When SQL Server does a scan it loads the object which it wants to read from disk into memory, then reads through that object from top to bottom looking for the records that it needs.
When SQL Server does a seek it knows where in the index that the data is going to be, so it loads up the index from disk, goes directly to the part of the index that it needs and reads to where the data that it needs ends. This is obviously a must more efficient operation than a scan, as SQL already knows where the data is that it is looking for.
When SQL Server is looking for your data probably one of the largest things which will make SQL Server switch from a seek to a scan is when some of the columns are you looking for are not included in the index you want it to use. Most often this will have SQL Server fall back to doing a clustered index scan, since the Clustered index contains all the columns in the table. This is one of the biggest reasons (in my opinion at least) that we now have the ability to INCUDE columns in an index, without adding those columns to the indexed columns of the index. By including the additional columns in the index we increase the size of the index, but we allow SQL Server to read the index, without having to go back to the clustered index, or to the table it self to get these values.
We’ll look at this more shortly when we look at execution plans.
Quick question….how is a Clustered Index Scan better than an Index Scan?
Isn’t CI Scan essentially a table scan?
Your right, I somehow managed to get those backwards.
Thanks for pointing that out. I’ll get them in the correct order in just a second.
Wouldn’t a table scan better after a certain amount of data is required from the table?
It is possible that it would, but not likely. The reason is that the table has other columns which you may or may not need in your query. If there are a lot of other columns in your query the additional IO required to pull all those pages from disk, and then filtering them would almost always be slower then pulling a large number of records from an index.
Especially when you consider than an Index seek doesn’t need to load all the records of the index from disk. It only needs to load the needed pages from disk (based on the statistics) to get the information required.
“It is possible that it would, but not likely. The reason is that the table has other columns which you may or may not need in your query.”
Denny, thanx for responding. I want to learn this.
If the only COLUMNs being pulled are those on the INDEX, an INDEX anything would be faster because there’s less to read. But if other COLUMNs are used, it would have to hit the TABLE anyway. So, why not just go to the TABLE directly?
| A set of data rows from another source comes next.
Computed values

compound, space group, system, theory, remark, clamped-ion dielectric permittivity ε(∞), observed
cubic perovskite strontium titanium trioxide, -, -, r2SCAN+D3, -, 5.62, electronic permittivity = 6.2 (from n squared)
alpha-zinc molybdenum oxide, -, structure relaxed with r2SCAN+rVV10, r²SCAN, -, 3.59, -
HgSb4S8, No. 15, -, BLYP, it relaxed far from the starting structure, 5.28, "electronic permittivity = 7 (livingstonite, 295 K)"
calcite CaCO3, R-3c, -, r2SCAN0, -, 2.48, "electronic permittivity = 2.182 (calcite, along c, extrapolated from visible refractive index, refractive index dispersion)"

Calculated properties

* 1T'-MoTe₂: vdW-DF3-opt2 net spin moment 0.00 μB/atom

First-principles data

Q: What does a test of r2SCAN+rVV10's magnetic order (no splitting calculated) give for K2CuCl4·2H2O [P42/mnm] (remark: not an altermagnet)?
A: The mean altermagnetic splitting in HSE06 is 0.000 eV.

Q: What does r2SCAN give for SiSe2 [Ibam]?
A: The net moment is 0.0 μB per atom.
At the HSE06 hybrid DFT level, triclinic ordered CaC2N2Se0.5S1.5 (P1) (remark: doubtful: the cell and its end members may not have kept one structure) shows an enthalpy of mixing ΔH_mix from the C2/c end members CaC2N2S2 and CaC2N2Se2 of 1.534 meV/atom.

According to r2SCAN meta-GGA, monoclinic Au2Te2S (C2/m) has a formation energy per atom of 0.00 eV per atom.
PBEsol predicts that monoclinic CsRbK₂Se₆ [No. 8] has a mean separation ⟨d⟩ between rubidium and its 7 closest neighbors of 3.429 Å and a mean separation ⟨d⟩ between cesium and its 7 closest neighbors of 3.521 Å.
compound, space group, case, observed, theory, remark, result
HfTe2, No. 164, -, -, r²SCAN+rVV10, -, lowest zone-center optical phonon frequency (negative if imaginary) 94.10 cm-1
In3GaTeSe3, P3m1, at 2 GPa, -, PBE+D3(BJ), without LO-TO splitting, top zone-centre optical mode 260 cm-1
Fe2Sr2OS2F2, No. 139, +2% uniaxial strain along [100], "Fe2Sr2OS2F2 (I4/mmm): ordered moment = 3.3 μB (for Fe, give or take 0.1, taking the structure to be a non-collinear two-k one, at 12 to 20 K, by neutron diffraction, on a powder)", revTPSS, -, DOS near E_F (about ±0.2 eV) 0.315 states/eV per atom; spin polarization near the Fermi level -59.64 %; largest local magnetic moment (spin contribution) 3.480 μB
CsRb2Mn2F7, I4/mmm, -, -, PBE+U, -, largest local magnetic moment (spin contribution) 4.660 μB
AgCuSe, Cmcm, +5.4% shear strain between [001] and [100], -, MACE-MPA-0+D3(BJ) (machine-learned potential), -, lowest zone-center optical phonon frequency (negative if imaginary) 35.67 cm-1
Mn9Li2O19, No. 12, -, -, PBE+U, -, total magnetic moment per atom 0.90 μB per atom
Ti3Ni3Ga2B, Amm2, -1% biaxial strain in the (001) plane, -, GGA-PBEsol, -, longest Ga–X distance (X = first-shell neighbor) 2.954 Å; out-of-plane strain ε_⊥ for the (001) orientation 0.970 %
ordered HfSe0.5Te1.5, No. 156, -, -, PBE+D3(BJ), -, mass density 8.139 g/cm³; mean NN distance 2.819 Å; lattice parameter along the a axis 3.791 Å; c-axis lattice parameter 13.42 Å; average distance from the Hf site to its 6 nearest neighbors 2.838 Å
TaNbCN, P-6, -, -, PET-OMat-S (machine-learned potential), -, compression modulus 275 GPa
MgCdSn2O6, R3, +2% biaxial strain in the (0001) plane, -, GGA-PBE, -, calculated smallest direct gap 1.494 eV
CSiO4, No. 20, -, -, GGA-PBE, -, atomic volume 10.6 Å³ per atom
MnSe, No. 194, at 16 GPa, -, GGA-PBEsol, not the ground state; without LO-TO splitting, top zone-centre optical mode 283 cm-1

Computed values

Mn4Fe2PtNi3 (#99); PET-OMat-S (machine-learned potential); bulk modulus K 178 GPa
Ti2HgCl4 (#12); vdW-DF-cx; bulk modulus K 30 GPa
La4Zn3Ga (#166); DFT (PBEsol); bulk modulus K 54 GPa
Ta4W5Mo (P4/mmm); EAM (force field); bulk modulus K 251 GPa
ordered Mg0.25Hg0.25Zn0.5Se0.75S0.25 (#8); DFT (PBEsol); bulk modulus K 58 GPa
BeHg3S4 (#121); DFT (PBEsol); bulk modulus K 68 GPa
BaSeS (Cc); DFT (PBEsol); bulk modulus K 38 GPa
Cs4MgAs2 (#166); HSE06 hybrid DFT; bulk modulus K 11 GPa
Mg3La3IrPd2 (#189); PET-OMat-S (machine-learned potential); bulk modulus K 63 GPa
Au7In2Ga2 (C2/m); DFT (PBEsol); bulk modulus K 102 GPa
Fr3Cu2AgSb2 (C2/m); N12; bulk modulus K 15 GPa
Ir2Rh7 (#162); DFT (PBEsol); bulk modulus K 317 GPa
Au2Ag3 (#166); PET-MAD-S 1.6 (machine-learned potential); bulk modulus K 106 GPa
ordered Mg0.2Zn0.8Se0.8Te0.1S0.1 (#5); PET-OMAD-S (machine-learned potential); bulk modulus K 58 GPa
Au2CuIn (#139); PET-OMAD-S (machine-learned potential); bulk modulus K 123 GPa
Rh6SnPb (#65); PET-MAD-S 1.6 (machine-learned potential); bulk modulus K 192 GPa
Sr3TiAl2O9 (#164); MACE-MPA-0 (machine-learned potential); bulk modulus K 157 GPa
Mg4Zn3O7 (#139); SevenNet-0+D3(BJ) (machine-learned potential); bulk modulus K 161 GPa
InAl6N7 (#44); DFT (PBEsol); bulk modulus K 189 GPa
Ca4Cu2SO5 (#12); MACE-MPA-0 (machine-learned potential); bulk modulus K 82 GPa
LaSc3Co4Ge2Si2 (#107); r2SCAN meta-GGA; bulk modulus K 80 GPa
Cu2Pt2NiAl5 (#38); r2SCAN meta-GGA; bulk modulus K 165 GPa
PbSn5SeS5 (#1); PET-MAD-S 1.6 (machine-learned potential); bulk modulus K 27 GPa
ordered InAlTe2.5S0.5 (#8); MACE-MPA-0+D3(BJ) (machine-learned potential); bulk modulus K 29 GPa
DFT results

Sr2SiO4 in Fddd, orthorhombic | rigid-ion Morse (force field) | bulk modulus 70 GPa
r2SCAN predicts that Pb4LaSb3O13 (space group R3m) has an electron DOS effective mass of 0.40 m_e, an effective density of states for electrons at T = 300 K of 6.3e+18 cm^-3, a gap to the next-higher conduction band of 1.16 eV, an effective mass of holes of 14 m_e, a density of states effective mass of holes of 18 m_e and a N$_v$ at 300 K of 1.9e+21 cm^-3.
r2SCAN gives Ti$_3$Ru$_4$Al (space group I4/mmm, tetragonal) an absolute value of the nuclear quadrupole coupling constant of aluminum of 0.618 MHz and a frequency of the uppermost Al NQR line of 0.185 MHz.
r2SCAN gives Y$_5$S$_7$ (space group C2/m, monoclinic) a ρλ along the worst axis of 290 ×10⁻¹⁶ Ω m².
r2SCAN gives YbCO3 (space group Pmmn) an avg. Bader vol. (Yb) of 14.5 Å^3, an avg. Bader vol. (C) of 2.8 Å^3 and an avg. Bader vol. (O) of 11.7 Å^3.
r2SCAN gives RhSnRuO$_6$ (space group P4$_2$nm, tetragonal) a ρλ along the worst axis of 104 ×10⁻¹⁶ Ω m² and a current spin polarisation P of 37 %.
r2SCAN+U gives PbNiTeO6 (space group P-31c) an avg. Bader vol. (Pb) of 13.6 Å^3, an avg. Bader vol. (Ni) of 9.8 Å^3, an avg. Bader vol. (Te) of 8.6 Å^3 and an avg. Bader vol. (O) of 12.6 Å^3.
r2SCAN+U predicts that Na$_2$Mn$_2$Cl$_3$F$_3$ (space group R32, rhombohedral) has a m$_h$ (∥ ab) of 11 m_e and a c-axis hole effective mass of 6.8 m_e.
r2SCAN+rVV10 predicts that C$_4$H$_6$F$_4$Li$_2$N$_2$O$_{11}$S$_4$ (space group P$\bar{1}$, triclinic) has an average QTAIM charge of Li of 0.92 e, an average QTAIM charge of C of 0.77 e, an average QTAIM charge of N of -1.76 e, an average QTAIM charge of H of 0.09 e, an average QTAIM charge of S of 3.92 e and an average QTAIM charge of O of -1.34 e.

Computed values

compound & symmetry & theory & result \\
\hline
Nd$_4$MgRu & F$\bar{4}$3m & r2SCAN & nearest neighbours (Nd–Ru) 2.83 Å; nearest neighbours (Mg–Mg) 3.11 Å; nearest neighbours (Nd–Mg) 3.44 Å \\
ScZr3Zn8 & R3m & r2SCAN & nearest neighbours (Zn–Zn) 2.59 Å; nearest neighbours (Zr–Zn) 3.03 Å; nearest neighbours (Sc–Zn) 3.04 Å \\
TiFe$_4$Al$_3$ & P4/mmm & r2SCAN & nearest neighbours (Fe–Al) 2.47 Å; nearest neighbours (Ti–Fe) 2.55 Å \\
Cs$_2$MgZn$_2$S$_4$ & C2/m & r²SCAN+rVV10 & nearest neighbours (Zn–S) 2.28 Å; nearest neighbours (Mg–S) 2.61 Å; nearest neighbours (Cs–S) 3.50 Å \\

Isn’t it simple logic/math?
IF time-to-read-index + time-to-fetch-table > time-to-read-entire-table THEN go directly to the TABLE; ELSE use the INDEX;
Please expound on your comment. I have not got the point yet.
You wouldn’t want to hit the table directly because the columns in the table probably aren’t sorted in the correct order. Without knowing that the columns are in the correct order the SQL Server will go to the index which is presorted and quicker to search.
OK, sorting, interesting. Is there then an equivalent equation to
IF time-to-read-index + time-to-fetch-table > time-to-read-entire-table + time-to-sort THEN go directly to the TABLE; ELSE use the INDEX;
Or is it just use the INDEX unless the entire TABLE is requested?
Sort of. If the SQL Server decides that the most efficient method to access the data is a full table scan it will do so. If there’s no filter on the index, it’ll figure out which index to use to sort the index. If no index matches it’ll use the clustered index. If there’s no clustered index then it’ll use a table scan.
Ah, but reading the INDEX is always preferred because of the ordering, if that is required?
If you have an ORDER BY on your query then yes. If you don’t have an ORDER BY, then the SQL Server will probably sort by the clustered index and use it for filtering. If there is no clustered index it would then fall back to using the table itself and return the data in the order it comes across it.
Thanx for the explanation. That was very helpful.